- DOCUMENT SECTION:

◆ ◆ ◆ ◆ ◆

Relationships 
Knowledge Provider uses relationships to represent interdependencies between documents. An internal relationship links two Knowledge Provider documents according to certain criteria. Different classes of relationships exist independently of these criteria. Every relationship is a standalone object. Aside from internal relationships, there are also relationships from KPro administration objects to KPro external documents. These are called external relationships.
Example
A document that is administrated as a physical document in Knowledge Provider is translated from German into English. The creation of the translated version creates a language relationship between the two documents, and this relationship allows us to conceptually define the English version of the document. The criterion for the creation of the relationship in this case is the language. The creation and administration of a language relationship is called language versioning.
The Knowledge Provider provides the following predefined relationship types or relationship classes:
Collection relationship
The collection relationship (LOGOBJECT) models this behavior. A particular physical document belongs exclusively to one logical document. This relationship means that the logical document acts as a container for the physical document.
Template relationship
A template relationship (EXPORT_MODEL) exists between two physical documents. In a template relationship, a particular document serves as the template for the creation of a new document or several new documents. This relationship is activated when new documents are created.
Version relationship
The version relationship (VERSIONREF, FORMATREF, TRANSLREF) between document A and document B tells us, for example, that document A was created as a version of document B. This means that document A could be one of the following:
A translation
An updated version of the document
A backup copy in a different format
Description relationship
The description relationship (DESCOBJECT) tells us that an information object is actually a description of another information object. This type of relationship can be useful if the content in question is an image, for example.

◆ ◆ ◆ ◆ ◆

- PROMPT: According to the text on Knowledge Provider relationships, what is the creation and administration of a language relationship called?

◆ ◆ ◆ ◆ ◆

A fitted model's guesses for known or invented materials (not first-principles results)

Task: estimate the ML-r²SCAN shifted to the HSE06 gap result for Mn₂Na₃ClF₆ (R3̄c, rhombohedral).
Answer: refractive index n (λ = 589 nm) 1.5

Task: estimate the ML-r²SCAN result for Dy4Sc2ZnGa8Pd3 (F-43m).
Answer: T_D 303 K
{"formula": "ML α-In2Se3 (octahedral In down)/Zn(0001) interface", "xc": "ML-r²SCAN+rVV10 with HSE06 band edges", "remark": "this method failed a lab check", "n-type SBH [eV]": -0.52}
{"formula": "ML ZrS2/Zr(0001) interface", "xc": "ML-r²SCAN+rVV10 with HSE06 band edges", "remark": "this method failed a lab check", "n-type SBH [eV]": 0.56}
{"formula": "monolayer Sb2Te3 on Ta2Se", "xc": "ML-r²SCAN+rVV10 with HSE06 band edges", "remark": "this method failed a lab check", "n-type SBH [eV]": -0.25}
{"formula": "ML PtSe2/Sb(0001) interface", "xc": "ML-r²SCAN+rVV10 with HSE06 band edges", "remark": "this method failed a lab check", "n-type SBH [eV]": 0.41}
{"formula": "ML HfS2/Pb(110) interface", "xc": "ML-r²SCAN+rVV10 with HSE06 band edges", "remark": "this method failed a lab check", "n-type SBH [eV]": 0.24}
{"formula": "ML Bi2Te3/NiAl(110) interface", "xc": "ML-r²SCAN+rVV10 with HSE06 band edges", "remark": "this method failed a lab check", "n-type SBH [eV]": -0.73}
{"formula": "ML GaS/Al(100) interface", "xc": "ML-r²SCAN+rVV10 with HSE06 band edges", "remark": "this method failed a lab check", "n-type SBH [eV]": 0.84}
{"formula": "ML antimonene/Pb(100) interface", "xc": "ML-r²SCAN+rVV10 with HSE06 band edges", "remark": "this method failed a lab check", "n-type SBH [eV]": 0.68}
{"formula": "ML MoSi2N4/VTe2 interface", "xc": "ML-r²SCAN+rVV10 with HSE06 band edges", "remark": "this method failed a lab check", "n-type SBH [eV]": 1.12}
{"formula": "ML SnO/RhTe2 interface", "xc": "ML-r²SCAN+rVV10 with HSE06 band edges", "remark": "this method failed a lab check", "n-type SBH [eV]": 2.22}
{"formula": "monolayer h-BN on Ta2Se", "xc": "ML-r²SCAN+rVV10 with HSE06 band edges", "remark": "this method failed a lab check", "n-type SBH [eV]": 2.65}
{"formula": "ML MoS2/Fe(110) interface", "xc": "ML-r²SCAN+rVV10 with HSE06 band edges", "remark": "this method failed a lab check", "n-type SBH [eV]": 0.76}
{"formula": "monolayer WSSe (S side down) on Al(100)", "xc": "ML-r²SCAN+rVV10 with HSE06 band edges", "remark": "this method failed a lab check", "n-type SBH [eV]": 0.51}
{"formula": "ML SnSe2/Mo(111) interface", "xc": "ML-r²SCAN+rVV10 with HSE06 band edges", "remark": "this method failed a lab check", "n-type SBH [eV]": 0.34}
{"formula": "monolayer PbI2 on Ag(100)", "xc": "ML-r²SCAN+rVV10 with HSE06 band edges", "remark": "this method failed a lab check", "n-type SBH [eV]": -0.25}
{"formula": "ML TiS3/TaSe2 interface", "xc": "ML-r²SCAN+rVV10 with HSE06 band edges", "remark": "this method failed a lab check", "n-type SBH [eV]": 0.79}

◆ ◆ ◆ ◆ ◆

- EXERCISE ANSWER: Language versioning.